## PAGE TEXT
******************************
On 05/01/2012 12:19 PM, Roger Bivand wrote:
> On Thu, 5 Jan 2012, pgalpern wrote:
>
>> I did some further research into my own question when I twigged to 
>> the idea that this might be a memory leak with the GEOS library.
>>
>> It seems likely that is, and has been documented in this forum this 
>> October past: 
>> https://mailman.stat.ethz.ch/pipermail/r-sig-geo/2011-October/013289.html
>>
>> As of October there didn't appear to be any real resolution to the 
>> problem, except - perhaps - to run rgeos under Linux.
>>
>> Is this the status quo?
******************************
According to the forum message about a possible GEOS memory leak, under which operating system was running rgeos mentioned as a possible exception to the lack of a real resolution?
******************************
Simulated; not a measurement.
{"formula": "Ag2Al3", "space_group": "R-3m", "property": "relaxed structure and formation energy", "method": {"name": "r²SCAN", "program": "dft", "known_error": "On alloys and other crystals with few anions or none in our tests, it missed measured formation enthalpies by 0.05 eV per atom and volumes by 1.5% on average. Its competing phases and elements may have used any of our builds. Put on one zero, their energies agreed within 0.13 meV per atom in nine of ten, but about one magnetic run in fifty ended in another state."}, "notes": ["A learned potential took the relaxation's first steps, and DFT finished it. No distortion of lower symmetry was looked for, except any that an order of spins or orbitals brings, so the crystal may be unstable against one.", "The hull is built from a list of measured and predicted phases of these elements, in the same method. Most of those were relaxed by a learned potential and then loosely by DFT, which in a few left the potential's cell as it was.", "In our tests the cohesive energies of 22 transition metals missed by 0.4 eV per atom on average, and a compound carries its elements' errors in proportion.", "The states at the Fermi level are averaged over about 0.1 eV.", "A label such as Al1 counts that element's sites, in the structure's order.", "The formation energy is relative to fcc Ag and fcc Al."], "values": {"formation_energy_eV_per_atom": -0.018, "energy_above_hull_meV_per_atom": 16, "cohesive_energy_eV_per_atom": 3.32, "band_gap_eV": 0.0, "states_at_fermi_level_per_eV_per_atom": 0.27, "unenhanced_sommerfeld_coefficient_mJ_per_K2_per_mol_of_atoms": 0.63, "density_g_per_cm3": 6.01, "volume_Å3_per_atom": 16.4, "magnetic_order": "none", "dimensions_of_bonding": 3, "is_polar": false, "nearest_neighbours_Å": {"Al–Al": 2.76, "Ag–Al": 2.77}, "neighbours": {"Ag": "6 Al (3 at 2.77 and 3 at 2.78 Å) and 6 Ag at 2.94 Å [cuboctahedron]", "Al1": "6 Ag at 2.78 Å and 6 Al at 2.94 Å [cuboctahedron]", "Al2": "9 Al (3 at 2.76 and 6 at 2.94 Å) and 3 Ag at 2.77 Å [cuboctahedron]"}, "lowest_mixture_of_other_formulas": [{"formula": "AgAl", "space_group": "Pmmn", "share_of_atoms": 0.8, "formation_energy_eV_per_atom": -0.043, "structure_is_from": "Alexandria"}, {"formula": "Al", "share_of_atoms": 0.2}], "energy_above_that_mixture_meV_per_atom": 16}, "structure": {"cell": {"a": 2.94, "c": 32.863}, "sites": [["Ag", "6c", 0, 0, 0.4003], ["Al", "3a", 0, 0, 0], ["Al", "6c", 0, 0, 0.1999]], "relaxed_in": "r²SCAN", "before_relaxation": {"source": "a calculated one from the Alexandria database", "space_group": "R-3m", "cell": {"a": 3.009, "c": 32.568}, "sites": [["Ag", "6c", 0, 0, 0.4002], ["Al", "3a", 0, 0, 0], ["Al", "6c", 0, 0, 0.2003]]}}, "notes_on_the_results": {"notes": ["Another structure of this formula, one from Alexandria in space group Immm, lies 7 meV per atom above the crystal.", "No lower state came from starting with parallel spins."]}, "run_times": {"relaxation_and_ground_state": ["The learned potential PET-MAD, first guess at the structure, which DFT may not use (5 atoms): 13 s on 4 vCPUs (AMD EPYC).", "r²SCAN single point, 5 runs (5 atoms): from 5 s (432 k-points, light settings) to 7 s (432 k-points, spin-polarised, light settings) on 4 vCPUs (AMD EPYC), summing to 31 s.", "r²SCAN relaxation (5 atoms, 578 k-points, 10 steps): 16 s on 4 vCPUs (AMD EPYC).", "r²SCAN relaxation (5 atoms, 1,323 k-points, 5 steps): 9 s on 16 vCPUs (AMD EPYC).", "r²SCAN single point with band energies (5 atoms, 675 k-points, bands at 280 k-points): 9 s on 4 vCPUs (AMD EPYC).", "Together these used 7.0 vCPU-minutes."]}}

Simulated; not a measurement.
{"formula": "Sr3Zn2", "space_group": "Immm", "property": "electric field gradients and quadrupole couplings", "method": {"name": "r²SCAN", "program": "dft", "known_error": "In our tests on 74 crystals, 83 quadrupole couplings of various elements lay typically 10% from the measured ones, and within 25% four times in five, though small ones can be far off."}, "notes": ["The gradients are for atoms at rest. Vzz is the tensor's principal value of largest size. A coupling is the size of eQVzz/h, for the isotope's tabulated quadrupole moment Q (Stone, IAEA, INDC(NDS)-0833, 2021). A site's number counts its element's sites in the structure's order."], "caution": "Some of these results are doubtful; see the notes after them.", "structure": {"cell": {"a": 4.565, "b": 7.255, "c": 11.125}, "sites": [["Sr", "2a", 0, 0, 0], ["Sr", "4j", 0.5, 0, 0.3071], ["Zn", "4h", 0, 0.175, 0.5]], "relaxed_in": "r²SCAN", "starting_structure": "a calculated one from the Alexandria database"}, "values": {"sites": {"Sr1": {"Vzz_1e21_V_per_m2": 6.28, "asymmetry": 0.25, "isotope": "87Sr", "quadrupole_coupling_size_MHz": 46.3, "highest_NQR_line_MHz": 7.68}, "Sr2": {"Vzz_1e21_V_per_m2": 1.54, "asymmetry": 0.93, "isotope": "87Sr", "quadrupole_coupling_size_MHz": 11.3, "highest_NQR_line_MHz": 1.75}, "Zn": {"Vzz_1e21_V_per_m2": 2.16, "asymmetry": 0.93, "Vzz_axis": "along a", "isotope": "67Zn", "quadrupole_coupling_size_MHz": 6.38, "highest_NQR_line_MHz": 1.71}}}, "ground_state": {"method": "r²SCAN", "program": "dft", "energy_above_hull_meV_per_atom": 48, "magnetic_order": "none"}, "notes_on_the_results": {"notes": ["At Sr1 and Sr2, a coarser mesh of k-points may change the gradient by up to a quarter, or by 0.04 × 10²¹ V/m² where it is small.", "Where the asymmetry is near 1, Vzz's sign and axis say little.", "The remaining notes are on the crystal's structure and ground state.", "Another structure of this formula, one built by analogy with a form of Sr₃Hg₂, in space group P4/mbm, lies 22 meV per atom below the crystal."]}, "run_times": {"this_property": ["r²SCAN single point with electric field gradients (5 atoms, 2,400 k-points): 14 s on 16 vCPUs (Intel Xeon).", "r²SCAN single point with electric field gradients (5 atoms, 1,080 k-points): 28 s on 4 vCPUs (Intel Xeon).", "Together these used 5.6 vCPU-minutes."]}}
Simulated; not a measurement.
{"formula": "Sr2MnAs2", "space_group": "Ibam", "property": "magnetic ground state among collinear orders", "method": {"name": "r²SCAN+rVV10", "program": "dft", "known_error": "On insulators without a U in our tests, it told rightly whether a magnet has a net moment or is an antiferromagnet in 124 of 135, missed measured ordered moments by 0.4 μB on average, and gave an order to 9 of 22 that really have none. Its competing phases and elements may have used one too. Put on one zero, their energies agreed within 0.13 meV per atom in nine of ten, but about one magnetic run in fifty ended in another state."}, "notes": ["The moments are spins alone, and a site's is that within a sphere whose radius is about 0.4 of its atom's shortest bond.", "Without a U, the gap in r²SCAN+rVV10 of a compound with moments on an open d shell can be several times too narrow."], "caution": "Some of these results are doubtful; see the notes after them.", "values": {"magnetic_order": "antiferromagnetic", "kind_of_order_is_decided_in_this_method": true, "net_moment_μB_per_formula_unit": 0.0, "site_moments_μB": {"Mn": [3.97, -3.97]}, "list_of_orders": [{"order": "the ground state's order (spins opposed in all of the Mn–Mn pairs at 3.17 Å, all at 6.74 Å and half at 7.23 Å)", "energy_meV_per_magnetic_atom": -213}, {"order": "spins opposed in all of the Mn–Mn pairs at 3.17 Å, none at 6.74 Å and all at 7.23 Å", "energy_meV_per_magnetic_atom": -212}, {"order": "spins opposed in all of the Mn–Mn pairs at 3.17 Å, none at 6.74 Å and none at 7.23 Å", "energy_meV_per_magnetic_atom": -209}, {"order": "spins opposed in half of the Mn–Mn pairs at 3.17 Å, none at 6.74 Å and half at 7.23 Å", "energy_meV_per_magnetic_atom": -112}, {"order": "parallel spins", "energy_meV_per_magnetic_atom": 0}]}, "structure": {"cell": {"a": 6.72, "b": 12.798, "c": 6.26}, "sites": [["Sr", "8j", 0.1847, 0.3575, 0], ["Mn", "4a", 0, 0, 0.25], ["As", "8j", 0.2134, 0.1117, 0]], "relaxed_in": "r²SCAN+rVV10", "starting_structure": "a calculated one, made by putting other elements into a structure from the Materials Project or the Crystallography Open Database and relaxing it with the learned potential PET-OMat"}, "ground_state": {"method": "r²SCAN+rVV10", "program": "dft", "energy_above_hull_meV_per_atom": 0}, "notes_on_the_results": {"notes": ["By their coarse meshes of k-points, the list's energies can be several meV off.", "Spins are opposed in all of the Mn–Mn pairs at 3.13 Å.", "This is the lowest state found from eight collinear starts. The list's distances and energies, per Mn, are from rougher runs with fewer k-points, on the structure relaxed from parallel spins. With the two compared states relaxed and with the full k-points, this state lies 225 meV per Mn below parallel spins. The list leaves out further states, from −111 up."]}}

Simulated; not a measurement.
{"formula": "Ba2Y(CO3)2F3", "space_group": "Pbcn", "property": "Bader charges", "method": {"name": "r²SCAN, with Bader's analysis of the density", "program": "our DFT code", "known_error": "In our tests on over 100 crystals, our DFT code's and VASP's mean charges of an element differed by 0.01 e in the median, and by about 0.3 e at most, in perchlorates, where our DFT code's match a calculation with all the electrons."}, "notes": ["A Bader charge is not an oxidation state: in a salt it's usually smaller, and in an alloy it also counts how the atoms share the space.", "Our own script averages the atoms' charges, and gives any maximum of the density on a bond between two like atoms of a non-metal or metalloid to those atoms.", "The remaining notes are on the crystal's structure and ground state.", "The gap in r²SCAN is typically 20 to 30% too narrow, by our tests."], "values": {"mean_charges_e": {"Ba": 1.72, "Y": 2.35, "C": 2.36, "O": -1.33, "F": -0.84}, "mean_basin_volumes_Å3": {"Ba": 23.6, "Y": 11.8, "C": 3.1, "O": 14.2, "F": 14.7}}, "structure": {"cell": {"a": 9.467, "b": 6.96, "c": 11.805}, "sites": [["Ba", "8d", 0.1203, 0.2382, 0.0711], ["Y", "4c", 0, 0.7726, 0.25], ["C", "8d", 0.1943, 0.4795, 0.3204], ["O", "8d", 0.0894, 0.4797, 0.8862], ["O", "8d", 0.1876, 0.4562, 0.7176], ["O", "8d", 0.202, 0.1197, 0.8552], ["F", "4c", 0, 0.1003, 0.25], ["F", "8d", 0.0941, 0.1504, 0.578]], "relaxed_in": "r²SCAN", "starting_structure": "a measured one from the Crystallography Open Database"}, "ground_state": {"method": "r²SCAN", "program": "our DFT code", "energy_above_hull_meV_per_atom": 0, "magnetic_order": "none"}, "run_times": {"this_property": ["Our DFT code, r²SCAN single point with Bader charges (56 atoms, 48 k-points): 44 s on 16 vCPUs (AMD EPYC)."]}}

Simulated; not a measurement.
{"formula": "Cs3BaCa2H9", "space_group": "P-3m1", "property": "refractive index and optical absorption", "method": {"name": "r²SCAN by independent particles, moved to HSE06's gap, without excitons, local fields, phonons or spin–orbit coupling", "program": "dft", "known_error": "In our tests on 54 crystals with direct gaps over 1.2 eV, it missed the refractive index measured below the gap by 3% on average, while Abbe numbers were about a quarter too high, and absorption near the edge was often only half the measured."}, "notes": ["The onsets share the error of HSE06's gap. In our tests on 150 semiconductors to which it gave 1 to 4 eV, HSE06 missed the measured gap by 0.3 eV on average, and was up to about 1 eV too narrow in ionic ones.", "The remaining notes are on the crystal's structure and ground state.", "The gap in r²SCAN is typically 20 to 30% too narrow, by our tests."], "values": {"refractive_index_at_long_wavelengths": 1.74, "electronic_permittivity": 3.04, "refractive_index_at_589_nm": 1.8, "birefringence_at_long_wavelengths": 0.001, "birefringence_at_589_nm": 0.001, "abbe_number": 19, "onset_of_direct_absorption_at_1_per_μm_eV": 3.78, "onset_above_band_gap_eV": 0.02, "onset_of_direct_absorption_at_10_per_μm_eV": 4.29, "direct_absorption_at_589_nm_per_μm": 0, "efficiency_of_an_ideal_solar_cell_0.5_μm_thick_by_direct_absorption_percent": 0.3}, "structure": {"cell": {"a": 6.739, "c": 8.31}, "sites": [["Cs", "1a", 0, 0, 0], ["Cs", "2d", "1/3", "2/3", 0.3266], ["Ba", "1b", 0, 0, 0.5], ["Ca", "2d", "1/3", "2/3", 0.8454], ["H", "3e", 0.5, 0, 0], ["H", "6i", 0.1776, 0.8224, 0.6848]], "relaxed_in": "r²SCAN", "starting_structure": "a calculated one from the Alexandria database"}, "ground_state": {"method": "r²SCAN", "program": "dft", "energy_above_hull_meV_per_atom": 33, "magnetic_order": "none"}, "notes_on_the_results": {"notes": ["Every transition is moved up by 0.61 eV, which makes the least direct gap 3.76 eV, as in HSE06. That is also its band gap.", "The transition across r²SCAN's least direct gap, at M, is weak: its Kane energy 2|p|²/m is 0.86 eV, as a mean over polarisations (1.3 across c and 0.00 along c). The first transition at that point whose mean Kane energy is 1 eV or more lies 1.97 eV higher.", "The polarisations' onsets lie close together: their spread, from where one reaches 1 per μm to where all do, is 0.04 eV.", "Up to 11 eV, the mean ε₂, smoothed by 0.1 eV, has peaks of 6.0 at 7.5 eV and 1.5 at 9.8 eV."]}, "run_times": {"this_property": ["HSE06 single point with band energies (15 atoms, 18 k-points, bands at 2 k-points): 12 s on 16 vCPUs (Intel Xeon).", "r²SCAN single point with independent-particle optics (15 atoms, 72 k-points, 110 bands, k·p interpolation between the k-points): 71 s on 4 vCPUs (Intel Xeon).", "r²SCAN single point with independent-particle optics (15 atoms, 72 k-points, 1 k-point for the optics, 44 empty bands): 18 s on 4 vCPUs (Intel Xeon).", "Together these used 9.1 vCPU-minutes."]}}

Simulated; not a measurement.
{"formula": "MgScInCl6", "space_group": "P-31c", "property": "effective masses", "method": {"name": "r²SCAN+rVV10 without spin–orbit coupling or phonons, as the bare bands' conductivity masses, averaged over each edge's carriers at 300 K", "program": "The DFT code and BoltzTraP2 26.3.1"}, "notes": ["A carrier's mass is the harmonic mean over directions.", "The distance to the next band is the least at one k-point, among the states within 0.1 eV of the edge.", "The remaining notes are on the crystal's structure and ground state.", "The gap of a halide in r²SCAN+rVV10 is typically 25 to 35% too narrow, by our tests."], "caution": "Some of these results are doubtful; see the notes after them.", "values": {"electron_mass_mₑ": 4.6, "electron_masses_by_direction_mₑ": {"in the ab plane": 5.5, "along c": 3.4}, "electron_density_of_states_mass_mₑ": 6.8, "effective_density_of_conduction_states_at_300_K_per_cm3": 4.4e+20, "conduction_bottom_at": "M", "distance_to_the_next_conduction_band_eV": 0.0, "hole_mass_mₑ": 0.85, "hole_masses_by_direction_mₑ": {"in the ab plane": 1.1, "along c": 0.57}, "hole_density_of_states_mass_mₑ": 0.84, "effective_density_of_valence_states_at_300_K_per_cm3": 1.9e+19, "valence_top_at": "Γ", "distance_to_the_next_valence_band_eV": 0.54}, "structure": {"cell": {"a": 6.485, "c": 13.614}, "sites": [["Mg", "2c", "1/3", "2/3", 0.25], ["Sc", "2d", "2/3", "1/3", 0.25], ["In", "2b", 0, 0, 0], ["Cl", "12i", 0.0008, 0.3738, 0.6449]], "relaxed_in": "r²SCAN+rVV10", "starting_structure": "a calculated one from the Alexandria database"}, "ground_state": {"method": "r²SCAN+rVV10", "program": "dft", "energy_above_hull_meV_per_atom": 16, "magnetic_order": "none"}, "notes_on_the_results": {"on_the_method": {"known_error": "We have no test on bands as narrow as its electrons', whose masses depend strongly on the functional, and whose real carriers often hop as small polarons, while in our tests the holes' masses of nine semiconductors were 13% off HSE06's."}}, "run_times": {"this_property": ["r²SCAN+rVV10 single point with band energies, 6 runs (18 atoms, 32 k-points): from 5 s (bands at 20 k-points) to 30 s (bands at 147 k-points) on 16 vCPUs, summing to 97 s.", "BoltzTraP2, band interpolation and Boltzmann transport (18 atoms, 8 bands, 388 irreducible k-points): 14 s on 4 vCPUs (AMD EPYC).", "Together these used 27 vCPU-minutes."]}}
******************************
## WRITTEN SOLUTION
Linux